Friday, May 30, 2008
Georgetown, SC to Myrtle Beach Yacht Club, Myrtle Beach, SC
Friday, May 30, 2008 - Happy Birthday "Best Bird Dog Tate" !!!! Today is Tate's 11th Birthday
YOU CAN TELL YOU'RE A REDNECK -
IF YOU CELEBRATE YOUR BIRD DOG'S BIRTHDAY! Need we say more.....
"Island Hopper" departed the dock at Hazzard Marina, Georgetown, SC at 9:00 AM. Debbie served Kevin homemade omelets prior to leaving. Skies are overcast, but clearing with winds NE 5 and a temperature of low 70s. This is perfect weather to travel. Today we will be traveling approximately 58 miles on the inside to the Myrtle Beach Yacht Club located in Coquina Harbor. (http://www.myrtlebeachyachtclub.com/) Myrtle Beach Yacht Club guards the Harbor's northerly (innermost) shores, near 33.51.905 North/078 38.325 West. In spite of its name, this nautical establishment is a first class marina that accommodates many transient craft that choose to visit Cocquina Harbor. This facility boasts what just may be the best fuel prices on the South Carolina Waterway. Captain Kevin is hoping this is the case.

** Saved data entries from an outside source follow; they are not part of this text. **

Estimates, from a fitted model

For each compound: ML-estimated ionization energy IE [eV]; ML-estimated melting temperature T_m [K]; ML-estimated fundamental band gap [eV]
Tc₀.₀₁Ar₀.₉₉: 12.99 83 12.68
ZrS₀.₃₁Se₁.₆₉: 6.33 1500 1.16
Mo₃SnTl₆RbCl₂₁: 6.20 660 2.06
Mg2SnGeTeSe4: 5.78 1100 1.39
Cs3In2I9: 6.20 710 2.35
GeH₅CI₃N₂: 5.56 530 1.81
Ge₃As₄: 5.40 880 0.82
Fe₂.₈₄Cl₀.₇O₃.₃: 6.09 1500 1.66
ZrS0.95Se1.05: 6.48 1600 1.38
SH5O2SnCl3: 7.52 430 3.62
B₄O₇: 9.52 670 5.94
In₀.₈Sn₁.₂N₂: 5.18 1200 1.18
Ti0.25Sn0.75O2: 8.67 1900 3.61
HfTe₀.₉Se₁.₁: 5.49 1700 0.53
CaTi0.98Nb0.02O3: 7.11 2200 3.29
Ga₂.₀₈₅S₂.₉₄Se₀.₀₆: 6.85 1400 2.98
ZnSr₂As₂: 3.64 1500 1.30
CH₆NGeI₃: 5.48 490 1.59
K₀.₄Li₁.₆O: 4.13 1300 5.56
Rb₆Sb₅I₁₈Cl₅: 5.98 680 2.05
K4Zn2RhBr11: 6.59 710 2.17
GaK₃As₂: 2.77 970 1.12
F: 11.58 78 6.13
NaLi2Sb (space group Fm-3m): 3.77 1100 1.53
* β-Ga2O3(001) covered by HfOs: ML-r2SCAN with HSE06 band edges (remark: this method failed a lab check) Schottky barrier height for electrons -0.1 eV
* amorphous In23Sb13Se64: ML-r2SCAN+rVV10 (remark: a learned potential made the glass) energy of formation ΔE_f -0.4 eV per atom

Surrogate-model predictions for known or invented materials

ML-r2SCAN+rVV10 run on molybdenum diboride (01-12) on top of lead tetrafluoride (001) (remark: this method failed a lab check) finished: interfacial work of separation = 4.0 J/m²
ML-r2SCAN run on BeS in P63/m finished: clamped-ion permittivity ε_∞ computed with the r2SCAN functional = 4.4
ML-r2SCAN+rVV10 with HSE06 band edges run on lithium niobite (0001) contacted by α-W(111) (remark: this method failed a lab check) finished: n-type SBH = 1.4 eV
ML-r2SCAN+U run on Li5Fe3F14 in P-1, #2 finished: estimated VBM–CBM gap = 3.4 eV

Ru$_{4}$TaSc$_{3}$ in Im$\bar{3}$m, no. 229 was studied in ML-r²SCAN, where its resistivity times mean free path equals 11.3 ×10⁻¹⁶ Ω m².
C2/m TaAs2(20-1) on Fm-3m HfN(100) was studied in ML-r2SCAN+rVV10, where its shortest distance across equals 2.69 Å.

Compound	Space group	Theory	Intensity reflection coefficient at 650 nm [%]
Zn2PtBi2	R-3m	ML-DFT (r2SCAN)	65
Ni2Rh2AlP	P4mm	ML-DFT (r2SCAN)	53
Pd5Sb2Se2	C2/m	ML-DFT (r2SCAN)	64
Ba2Ga3Si4P	P-4m2	ML-DFT (r2SCAN)	53
Na2SrIn4	C2/c	ML-DFT (r2SCAN)	61
Sr6Pt2P	C2/m	ML-r2SCAN+rVV10	39
K2LiTe	R3m	ML-r2SCAN+rVV10	15
CsFe5CoAs2P2	Pm	ML-DFT (r2SCAN)	49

The Grand Strand - Myrtle Beach, South Carolina
Myrtle Beach entered the 20th century as a quiet, untamed parcel of South Carolina coastline, but Frank Burrough and B.G. Collins changed all that. The duo teamed up to create a lumber and navel supply company in Conway, and they purchased thousands of acres of coastline between the North Carolina border and Murrells Inlet. While Burrough and Collins were buying, they noticed that northern resort areas were drawing big crowds - and big earnings. So the entrepreneurs expanded their plans to include a resort destination. Word spread and before long tourists started arriving by train to enjoy the mild, sandy vacation spot. Named after the many wax myrtle bushes that sprouted along the coast, Myrtle Beach grew like a weed. Big businessmen from around the country viewed Myrtle Beach with dollar signs in their eyes. Large scale resorts popped up seemingly overnight. Landscapers chiseled out golf courses and developers installed everything they could think of to make this a vacation hot-spot: shopping centers, amusement parks, restaurants, theaters, and night clubs. Surprisingly the gaudiness of Myrtle Beach's main drags is not apparent from the ICW. There are no bright lights or high-rise hotels along this stretch of water. In fact, it is hard to believe that until the turn of the century, all of Myrtle Beach was one like the peaceful, unassuming shoreline of the ICW. That has actually been one of the biggest pleasures of the boat trip. Looking at small towns and the history that created them.
We arrived at Myrtle Beach Yacht Club at 2:30 PM, took on 250 gallons of fuel, (No they don't have the cheapest prices in South Carolina!!!!) and went to our assigned dock space. We can see the lighthouse from the dock.